Friday, October 3, 2014

Meditation and Motivation

Viewing my experiences thus far with mediation through a lens of learning theories regarding motivation is an apt focus point. Quite a few of the concepts we learned from the reading this week make sense to my learning experience.

Let me begin by making this clear: nothing, and I mean nothing, tests the limits of your intrinsic motivation like meditation. It is challenging enough to motivate yourself to do something productive, like mow the lawn or prepare tomorrow’s lunch—things that have some sort of tangible extrinsic motivation as well. You eat the food or admire your lawn. But it is nearly heroic to do literally nothing for half an hour everyday. Try it now. I dare you. Drop everything you are doing right now, close your eyes, and sit for the next thirty minutes. You won’t do it. Your mind begins to race with all of the reasons you couldn’t—nothing inspires. You’re thinking I have to finish this homework, make dinner, go to work, and sleep. These are the same thoughts that race through my mind every time I meditate, and that’s why it requires a heroic dose of intrinsic motivation.

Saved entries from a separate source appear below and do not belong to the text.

Computed values

Within r²SCAN, neutral Al_As (next to 1 Al and 3 In) in In3GaAl2As6 [#8] (cell size N_atoms = 36) is found to have an average displacement of first-nearest-neighbor atoms away from the defect site of 0.043 Å and a max. displacement of host atoms of 0.166 Å. ZrPtCuAl (110) [#216] (8.9 Å thick film) was studied in MGGAC, where its workfunction equals 4.09 eV. Within HSE12s, ilmenite-type sodium manganese trichloride (10-11) (16.2 Å thick film) is found to have an ionization potential (IP) of 7.36 eV. Within HSE, monoclinic scandium(III) oxide is found to have a computed max. energy gap near EF of 5.264 eV and a computed electronic gap between occupied and empty levels of 5.264 eV. Experiment gives Sc2O3 (Ia-3) a band gap of 5.9 eV (single crystal). Ir3Zn [I4/mmm] was studied in GGA-PBEsol (remark: without LO-TO splitting), where its highest phonon wavenumber at q = 0 (without LO–TO splitting) equals 226 cm-1. Li3CuCl4 [#160] was studied in GGA-PBEsol, where its elastic stiffness c13 equals 21.53 GPa, its elastic stiffness c33 equals 48.67 GPa, its elastic stiffness c44 equals 7.02 GPa, its ν (Hill average) equals 0.373, its speed of sound (longitudinal, polycrystalline) equals 4.293 km s⁻¹ and its S-wave velocity of the polycrystalline material equals 1.932 km s⁻¹. Within MGGAC, a (100)-oriented film of PdAu4In (about 9 Å thick, orientation given in the ordered crystal's axes, with copper in place of the outermost gold) (remark: doubtful) is found to have an electronic density of states near the Fermi level (within about 0.2 eV) of 0.462 states/eV per atom. Within r²SCAN, Nb substituting for V in SrVO3 [P21/m] (1 in 6) is found to have a substitution energy E_sub of 0.33 eV. A neutral B interstitial in CaFeB [P4/nmm] (24-atom cell) was studied in r²SCAN, where its max. displacement of host atoms equals 0.470 Å. Zn_C in monoclinic silver(I) carbonate (site fraction 1/6) was studied in r2SCAN+D3(BJ)-ATM, where its substitution energy E_sub equals 3.12 eV. Ga3As2Sb [#157] was studied in HSE, where its computed max. energy gap near EF equals 0.409 eV and its computed electronic gap between occupied and empty levels equals 0.409 eV. Within HISS, CoNiCu2 (11-20) [#166] (4.9 Å thick film) is found to have a computed VBM–CBM gap of 0.00 eV.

Simulation summary

* rock-salt tin antimonide: GGA-PBEsol volume 28.7 Å³/atom [measured: volume = 28.79 Å³/atom (diffraction)]
* hexagonal GaY5N6 in P-6m2, No. 187: r²SCAN volume 16.3 Å³/atom
* cubic SiO2 (silica) in P2_13, No. 198, -1.2% uniaxial deformation along [110]: GGA-PBEsol volume 15.1 Å³/atom [measured: unstrained SiO2 (P213): volume = 15.29 Å³/atom (diffraction)]
* orthorhombic ordered FeSn0.25Ge1.75 in Amm2, No. 38, under biaxial strain of +1% in the (100) plane: GGA-PBEsol volume 14.6 Å³/atom
* Ge5Si7 in P3m1: GFN1-xTB (tight binding) volume 22.9 Å³/atom
* orthorhombic CoMoSi in Amm2, No. 38, +1.5% uniaxial deformation along [001]: GGA-PBEsol volume 12.1 Å³/atom
* Li3Cr2Zn3 in P4mm: SevenNet-l3i5 (machine-learned potential) (remark: doubtful: it relaxed to a cell whose proportions differ from the given one's by over 8%) volume 15.2 Å³/atom
* 3C-SiC in F-43m, -0.5% uniaxial strain along [001]: SCAN volume 10.3 Å³/atom [measured: unstrained SiC (F-43m): volume = 10.35 Å³/atom (diffraction)]
* orthorhombic MoHfSi in Pnma, No. 62: AM05 volume 16.2 Å³/atom
* orthorhombic Ni4Co2FeMn in Pmm2, No. 25, under biaxial strain of +1.5% in the (001) plane: GGA-PBEsol volume 10.7 Å³/atom
* MoReS2Se2 in P-6m2, -0.5% biaxial strain in the (0001) plane: r2SCAN+D3(BJ) volume 18.6 Å³/atom
* trigonal Ga2NAs in P3m1, No. 156, under 5 GPa: GGA-PBEsol volume 15.9 Å³/atom
* tetragonal ordered LiTa0.5Nb0.5O3 in P4mm, No. 99: GGA-PBE volume 12.7 Å³/atom
* trigonal In4Cu7Ni in P-3m1, No. 164, under 16 GPa: r²SCAN volume 13.2 Å³/atom
* HfNb3O8 in Pmmm, +0.8% biaxial strain in the (001) plane: MACE-MPA-0 (machine-learned potential) volume 12.6 Å³/atom
* orthorhombic Pt2VSi3 in Pmc2_1, No. 26, under biaxial strain of -1.2% in the (001) plane: PET-OMAD-S (machine-learned potential) volume 13.9 Å³/atom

With r2SCAN + spin-orbit coupling, we obtain for positive charge carriers (holes) in ordered Sr₀.₇₅Ca₀.₂₅F₂ (I4/mmm, no. 139) a thermoelectric power at 900 K and a carrier density of 1e+18 cm⁻³ of 958 μV K⁻¹, a thermoelectric power at 900 K and a carrier density of 1e+19 cm⁻³ of 760 μV K⁻¹, a thermoelectric power at 900 K and a carrier density of 1e+20 cm⁻³ of 562 μV K⁻¹ and a thermoelectric power at 900 K and a carrier density of 1e+21 cm⁻³ of 364 μV K⁻¹.

With r2SCAN, we obtain for Al3 Ir1 (P6₃/mmc, no. 194) (at 600 K) (remark: metallic, and in good metals electrons carry most of the heat; by r2SCAN, their part is 28 W/(m K) at 300 K; the lattice part leaves out scattering by electrons, so may be too high) a κL of 2.6 W/m·K, a lattice thermal conductivity κl in the absence of isotopic disorder of 2.6 W/m·K, a phonon thermal conductivity for a grain size of 100 nm of 2.3 W/m·K, a lattice component of thermal diffusivity of 1.0 mm²/s, a CV/V of 2.62 MJ/(m³ K) and a heat-capacity-weighted anharmonic phonon linewidth as a percentage of frequency of 5.9.

With r2SCAN+rVV10, we obtain for Cd1 Cs1 Gd1 Te3 (Cmcm, no. 63) (at 300 K) a grain-interior phonon thermal conductivity parallel to a at 100 nm grain size of 1.2 W/m·K, a b-axis lattice thermal conductivity of a single 100 nm grain of 0.36 W/m·K and a c-axis κph within one 100 nm crystallite of 0.87 W/m·K.

With r2SCAN, we obtain for P4 Sr3 Zn2 (C2/m, no. 12) a vibrational Helmholtz free energy at 50 K of 32 meV per atom, a vibrational Helmholtz free energy at 100 K of 28 meV per atom, a vibrational Helmholtz free energy at 200 K of 9 meV per atom, a vibrational Helmholtz free energy at 298 K of -20 meV per atom, a vibrational Helmholtz free energy at 600 K of -154 meV per atom and a vibrational Helmholtz free energy at 1000 K of -389 meV per atom.

Calculations on Ge1 Si1 Ti1 (Cmcm, no. 63) with r2SCAN yield a highest phonon energy ħω_max of 47 meV.

Calculations on Sr3GeTe4 (Pmn21) with r2SCAN+rVV10 yield a mean phonon frequency ⟨ω⟩ for Sr atoms of 108 cm⁻¹, a mean phonon frequency ⟨ω⟩ for Ge atoms of 102 cm⁻¹ and a mean phonon frequency ⟨ω⟩ for Te atoms of 88 cm⁻¹.

With HSE06 + spin-orbit coupling, we obtain for electrons in LaYS2F2 (P4mm) a thermoelectric power at 900 K and a carrier density of 1e+18 cm⁻³ of -537 μV K⁻¹, a thermoelectric power at 900 K and a carrier density of 1e+19 cm⁻³ of -340 μV K⁻¹ and a thermoelectric power at 900 K and a carrier density of 1e+20 cm⁻³ of -157 μV K⁻¹.

With r2SCAN, we obtain for N2 Pt1 Sr2 (I4/mmm, no. 139) (remark: may be too low, without LO-TO splitting) an ω_max of 743 cm⁻¹.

Computed values

HSE06 gives LuInGa2O6 (space group Cm) a calculated E_g^dir of 3.494 eV.

HSEsol predicts that α-cristobalite-like CO2 (space group P41212) has a calculated E_g^dir of 9.090 eV.

PBE0@PBE gives MgZnW2O8 (space group P2) a calculated E_g^dir of 5.599 eV.

GW (G0W0 from PBE) gives rock-salt ZnO a calculated E_g^dir of 3.400 eV. Experimentally, ZnO (P63mc) has a band gap of 3.44 eV (0 K, direct).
{"compound": "In5Sc3N8", "space_group": "P-4", "method": "PBEsol", "average volume per atom [Å³ per atom]": 15.0}
{"compound": "elemental gallium-II", "space_group": "I-43d", "method": "PET-OMat-S (machine-learned potential)", "average volume per atom [Å³ per atom]": 19.0, "measured": "Ga (Cmcm): volume = 18.68 Å³/atom (257 K, diffraction)"}
{"compound": "ordered Ta0.5Nb0.5Cr2", "space_group": "F-43m", "system": "(001)-plane biaxial strain: +1%", "method": "PBEsol", "average volume per atom [Å³ per atom]": 13.5}
{"compound": "Ba2CaOsO6", "space_group": "Fm-3m", "system": "at 3 GPa", "method": "MACE-MPA-0 (machine-learned potential)", "average volume per atom [Å³ per atom]": 14.8, "measured": "Ba2CaOsO6 (Fm-3m) at ambient pressure: volume = 14.60 Å³/atom (diffraction)"}
{"compound": "BiI", "space_group": "P63/mmc", "method": "r2SCAN+D3(BJ)", "average volume per atom [Å³ per atom]": 46.4, "measured": "BiI (C2/m): volume = 39.78 Å³/atom (diffraction)"}
{"compound": "magnesium silicon nitride (MgSiN2)", "space_group": "P3m1", "system": "(0001)-plane biaxial strain: +0.5%", "method": "SevenNet-l3i5 (machine-learned potential)", "average volume per atom [Å³ per atom]": 11.3}
{"compound": "In4AsSb3", "space_group": "Amm2", "method": "PBE+D3(BJ)", "average volume per atom [Å³ per atom]": 33.7}
{"compound": "In2NAs", "space_group": "P-4m2", "method": "LAK", "average volume per atom [Å³ per atom]": 22.3}
{"compound": "ordered Sn0.125Si0.875C", "space_group": "Pm", "system": "(001)-plane biaxial strain: +0.75%", "method": "PET-OMAD-S (machine-learned potential)", "average volume per atom [Å³ per atom]": 11.1}
{"compound": "rock-salt aluminium nitride", "system": "(111)-plane biaxial strain: +2%", "method": "MEAM (force field)", "average volume per atom [Å³ per atom]": 8.9, "measured": "unstrained AlN (P63mc): volume = 10.43 Å³/atom (diffraction)"}
{"compound": "Tm12La3Co2Cu", "space_group": "P-62m", "method": "PBE", "average volume per atom [Å³ per atom]": 28.1}
{"compound": "Hf3VFe2Si6", "space_group": "Immm", "method": "PBE", "average volume per atom [Å³ per atom]": 14.5}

At this point I know what you’re going to say dear learning theory expert, you’ll say but wait, achievement motivation, curiosity, and competence motivation can inspire you! And you’re half right. I do sit most mornings now because I am do possess the need for achievement. I want to be a successful in meditation. I’m hoping to gain all of the great things that people who meditate seem to have: confidence, self-discipline, and an undeniable calmness. The problem seems to be that I have my doubts that I’m capable of being one of those people. My expectancy-value perception is far too skewed. I view the value as exceedingly high, yet my expectation of my ability to claim those rewards is next to zero. I may also have a real fear of failure because of this. It hasn’t stopped me from meditating, but it has made it difficult.

So I need to work on my self-efficacy when it comes to meditation. Truthfully, it may be half rooted in the fact that I haven’t been this bad at anything I’ve tried in a long time. It’s easy to be confident in familiar activities, but something this foreign tests the belief you have in yourself. While I’m sitting with my eyes closed, all of my self doubt creeps up into my mind—after all there is no noise (stimulation from the outside world) to overcome these thoughts. It is difficult to not think to yourself, I’m not doing this right or I’ll never be like Buddha.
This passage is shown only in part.